Cisco Systems' Chief Executive Officer John Chambers recused himself from voting on the networking giant's largest acquisition because he owned part of the company Cisco was buying, a spokesman said Tuesday.
The $7 billion deal in 1999 was one of several acquisitions Cisco made during the late 1990s involving companies in which Chambers and other Cisco officers and directors held stakes. The Cisco officials owned the stakes through personal investments in venture capital partnerships, including some tied to Cisco Vice Chairman Donald Valentine, a longtime Silicon Valley venture capitalist.

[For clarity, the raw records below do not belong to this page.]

DFT results

Q: What does r²SCAN give for Pd9In2Sn (P-3m1)?
A: The formation energy per atom is -0.5 eV/atom.

Task: estimate the PBEsol result for BiScF6 (R-3) (remark: without LO-TO splitting).
Answer: highest phonon wavenumber at q = 0 (without LO–TO splitting) 584 1/cm

Task: estimate the LDA result for NaAgCaPbCl6 (R3).
Answer: V/N 25 Å³ per atom

Q: What does WC give for CsNaTe (P-6m2)?
A: The hole conductivity effective mass (directional harmonic mean) is 0.668 m₀.

Task: estimate the r²SCAN result for ScRhPtAu (Pmmm).
Answer: λep 0.319 and conduction-electron mean free path at 300 K 6.650 nm

Task: estimate the PBEsol result for SbAsO4 (I41/a).
Answer: V/N 12 Å³ per atom
Experimentally, SbAsO4 (P21/m) has a volume of 14.65 Å³/atom (diffraction).

Q: What does r²SCAN give for ZrTaNb2 (Fm-3m)?
A: The formation energy per atom is 0.1 eV/atom.

Task: estimate the r2SCAN+SOC result for ordered Ga0.75Al0.25As0.25Sb0.75 (P3m1).
Answer: formation energy per atom -0.3 eV/atom

Q: What does r²SCAN give for GaAl4As4Bi (I-4m2)?
A: The hole conductivity effective mass (directional harmonic mean) is 0.332 m₀.

Task: estimate the rev-vdW-DF2 result for Sr2CdSn3 (Cm).
Answer: theoretical bandgap 0.0 eV

Task: estimate the HISS result for ordered TiRh2Si0.5Ge0.5 (Cmmm) (+1.5% biaxial strain in (001), no Poisson relaxation).
Answer: theoretical bandgap 0.0 eV

Q: What does r²SCAN give for Ti2RhAl5 (Cmmm)?
A: The density of electronic states g(E) within roughly 0.2 eV on either side of the Fermi level is 0.539 states/eV per atom.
harmonic transition-state theory on optB88-vdW//rev-vdW-DF2 predicts that C₂H₄* ⟶ CH₂CH* + H* at the Si-terminated (011) facet of PtSi (lattice constants b < a < c) (remark: the same calculation in rev-vdW-DF2 missed its lab check on barriers) has a 200 °C forward rate constant, log10(k/s⁻¹) of -4.0, a 300 °C forward rate constant, log10(k/s⁻¹) of -1.0, a 400 °C forward rate constant, log10(k/s⁻¹) of 1.1, a lg(k_rev/s⁻¹) at 300 °C, site-normalised, unit coverages of 0.0 and a log10 of the fraction of gas-phase collisions with the surface that lead to reaction at 300 °C of -3.2.

PBEsol predicts that polar orthorhombic (Pca21) HfO₂ with Te on 6.25% of the cation sites (all stresses relaxed to zero, one SQS model Hf₃₀Te₂O₆₄, homogeneous (not domain-wall) switching with polar and spacer layers swapped) (remark: the same calculation in r2SCAN+rVV10 missed its lab check; real films switch at far lower fields) has a forward-switching intrinsic E_c, from the steepest gradient of the energy–polarization path of 15.3 MV/cm and an intrinsic switching field from the maximum slope of the energy path, backward of 15.3 MV/cm.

Simulation summary

NiAs, thin film exposing the (11$\bar{2}$0) face, thickness ~7 Å, Fe replacing the outermost Ni atoms / PBEsol / average nearest-neighbor distance 2.347 Å / separation of the outermost nuclei along the surface normal 5.640 Å / nearest-neighbor distance between a substituted site and the rest of the film 2.314 Å
rhombohedral Sn$_2$Si$_3$C$_2$Ge$_3$(11$\bar{2}$0) surface (R3m), 5.6 Å slab / r²SCAN / average nearest-neighbor distance 2.141 Å / film thickness (nucleus to nucleus) 4.951 Å / min. internuclear distance 1.577 Å
rock-salt ScSb (Fm-3m), (001) surface, 5.9 Å film / PBE / average nearest-neighbor distance 2.922 Å / film thickness (nucleus to nucleus) 3.331 Å / min. internuclear distance 2.922 Å
Bi$_2$OS$_2$, 2D form / r²SCAN / average nearest-neighbor distance 2.380 Å / separation of the outermost nuclei along the surface normal 3.423 Å / lattice parameter a 4.237 Å / b-axis lattice constant 10.37 Å / mean Bi–neighbor distance (3 nearest neighbors) 2.452 Å
tetragonal Al$_5$N$_3$As$_2$(100) surface (I$\bar{4}$m2), 5.3 Å slab / PBE / average nearest-neighbor distance 2.044 Å / film thickness (nucleus to nucleus) 4.638 Å / min. internuclear distance 1.878 Å
chalcopyrite GaAgTe$_2$(110) surface, 4.5 Å slab / PBEsol / average nearest-neighbor distance 2.583 Å / film thickness (nucleus to nucleus) 3.352 Å / min. internuclear distance 2.536 Å
monoclinic AlInN$_2$(010) surface (Cm), 5.0 Å slab / r²SCAN / average nearest-neighbor distance 1.903 Å / film thickness (nucleus to nucleus) 3.566 Å / min. internuclear distance 1.800 Å
GaInSb$_2$, thin film exposing the (11$\bar{2}$0) face, thickness ~9 Å, As replacing the outermost Sb atoms / PBEsol / average nearest-neighbor distance 2.590 Å / separation of the outermost nuclei along the surface normal 7.018 Å / nearest-neighbor distance between a substituted site and the rest of the film 2.419 Å
orthorhombic Fe$_2$Mn(010) surface (Cmmm), 4.0 Å slab / PBE (remark: doubtful) / average nearest-neighbor distance 2.358 Å / film thickness (nucleus to nucleus) 2.077 Å / min. internuclear distance 2.191 Å
NbC (P63/mmc), (0001) surface, 4.4 Å film / PBE / average nearest-neighbor distance 2.149 Å / film thickness (nucleus to nucleus) 2.331 Å / min. internuclear distance 2.149 Å
fluorite-type NiSi$_2$(110) surface, 9.6 Å slab / PBE / average nearest-neighbor distance 2.323 Å / film thickness (nucleus to nucleus) 7.775 Å / min. internuclear distance 2.283 Å
MnP, thin film exposing the (001) face, thickness ~9 Å, As replacing the outermost P atoms / PBE / average nearest-neighbor distance 2.301 Å / separation of the outermost nuclei along the surface normal 8.478 Å / nearest-neighbor distance between a substituted site and the rest of the film 2.458 Å
rhombohedral K$_4$SeTe(11$\bar{2}$0) surface (R$\bar{3}$m), 8.3 Å slab / PBEsol / average nearest-neighbor distance 3.259 Å / film thickness (nucleus to nucleus) 5.637 Å / min. internuclear distance 3.190 Å
ScGeBiTe4 (R3m), sheet, 2 layers / rev-vdW-DF2 / average nearest-neighbor distance 2.965 Å / separation of the outermost nuclei along the surface normal 24.57 Å / avg. interlayer spacing 13.85 Å
monoclinic Pb$_2$GeSiO$_8$ (C2/m) / r²SCAN / average nearest-neighbor distance 1.875 Å / b-axis lattice constant 6.163 Å / cell length c 4.691 Å / angle between the a and c axes of the conventional cell 91.28 degrees / mean Pb–neighbor distance (6 nearest neighbors) 2.143 Å
Ta2PdS6 (C2/m), sheet, 2 layers / PBE+D3(BJ) / average nearest-neighbor distance 2.403 Å / separation of the outermost nuclei along the surface normal 9.394 Å / avg. interlayer spacing 5.740 Å
monoclinic ZnHgBeTe$_3$(010) surface (Cm), 8.5 Å slab / r²SCAN / average nearest-neighbor distance 2.513 Å / film thickness (nucleus to nucleus) 7.041 Å / min. internuclear distance 2.383 Å
hexagonal Cu$_2$AgCo(11$\bar{2}$0) surface (P$\bar{6}$m2), 6.5 Å slab / PBEsol / average nearest-neighbor distance 2.443 Å / film thickness (nucleus to nucleus) 5.787 Å / min. internuclear distance 2.205 Å
orthorhombic AlAuSe$_2$ (Pmn2$_1$), 2D form, 3 ML / PBE+D3(BJ) / average nearest-neighbor distance 2.448 Å / separation of the outermost nuclei along the surface normal 14.23 Å / avg. interlayer spacing 5.468 Å
tetragonal NbN(110) surface (I4$_1$md), 13.4 Å slab / r²SCAN / average nearest-neighbor distance 2.169 Å / film thickness (nucleus to nucleus) 12.19 Å / min. internuclear distance 2.112 Å
orthorhombic NiCoB$_2$(010) surface (Amm2), 7.2 Å slab / PBEsol / average nearest-neighbor distance 1.916 Å / film thickness (nucleus to nucleus) 5.682 Å / min. internuclear distance 1.751 Å
t-SnBaF₄, two-dimensional structure, 1 ML / PBE+D3(BJ) / average nearest-neighbor distance 2.344 Å / separation of the outermost nuclei along the surface normal 8.332 Å / lattice parameter a 4.392 Å
MoN (I4/mmm), (110) surface, 4.0 Å film / PBEsol / average nearest-neighbor distance 1.955 Å / film thickness (nucleus to nucleus) 2.103 Å / min. internuclear distance 1.955 Å
orthorhombic Co$_2$Fe$_3$(010) surface (Fmmm), 7.9 Å slab / PBEsol / average nearest-neighbor distance 2.386 Å / film thickness (nucleus to nucleus) 6.073 Å / min. internuclear distance 2.342 Å
AgInSn (P3m1), (11-20) surface, 6.8 Å film / PBE / average nearest-neighbor distance 2.873 Å / film thickness (nucleus to nucleus) 5.426 Å / min. internuclear distance 2.811 Å
Al2NP (P3m1), (11-20) surface, 15.7 Å film / PBE / average nearest-neighbor distance 2.003 Å / film thickness (nucleus to nucleus) 15.09 Å / min. internuclear distance 1.819 Å
orthorhombic Cd$_5$SSe$_4$(100) surface (Imm2), 8.7 Å slab / r²SCAN / average nearest-neighbor distance 2.562 Å / film thickness (nucleus to nucleus) 6.930 Å / min. internuclear distance 2.477 Å
hexagonal MoNbN$_2$(11$\bar{2}$0) surface (P6$_3$/mmc), 4.4 Å slab / PBE / average nearest-neighbor distance 2.085 Å / film thickness (nucleus to nucleus) 2.768 Å / min. internuclear distance 2.042 Å
simple cubic Ge(001) surface, 13.5 Å slab / PBE / average nearest-neighbor distance 2.669 Å / film thickness (nucleus to nucleus) 10.74 Å / min. internuclear distance 2.658 Å
HfNbCN (R3m), (11-20) surface, 9.5 Å film / PBEsol / average nearest-neighbor distance 2.140 Å / film thickness (nucleus to nucleus) 7.941 Å / min. internuclear distance 2.086 Å
LiInO2 (I41/amd), (100) surface, 4.3 Å film / PBEsol / average nearest-neighbor distance 2.131 Å / film thickness (nucleus to nucleus) 2.353 Å / min. internuclear distance 2.121 Å
chalcopyrite ZnGeP$_2$(110) surface (I$\bar{4}$2d), 5.8 Å slab / PBE / average nearest-neighbor distance 2.321 Å / film thickness (nucleus to nucleus) 4.496 Å / min. internuclear distance 2.246 Å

The valley's fast-paced entrepreneurial climate during the tech boom of the 1990s fostered tight relationships between venture capitalists, entrepreneurs and executives. But such dual-interest deals are drawing increased scrutiny as investors call for tighter controls on possible ethical conflicts of interest in the wake of scandals such as Enron.
Cisco said its executives acted ethically and that personal gain had no bearing on its corporate deals. Chambers gave all the proceeds he received in such transactions to charity ``to avoid the appearance'' of any impropriety, said spokesman Steve Langdon.
But others say that when executives have a financial stake in both sides of a transaction, the potential risks to shareholders outweigh possible benefits. ``At least this behavior is insensitive and at worst perilous,'' said Nell Minow, editor of the Corporate Library, a Web site that tracks corporate governance issues.
Details of the transactions were first reported in the New York Post.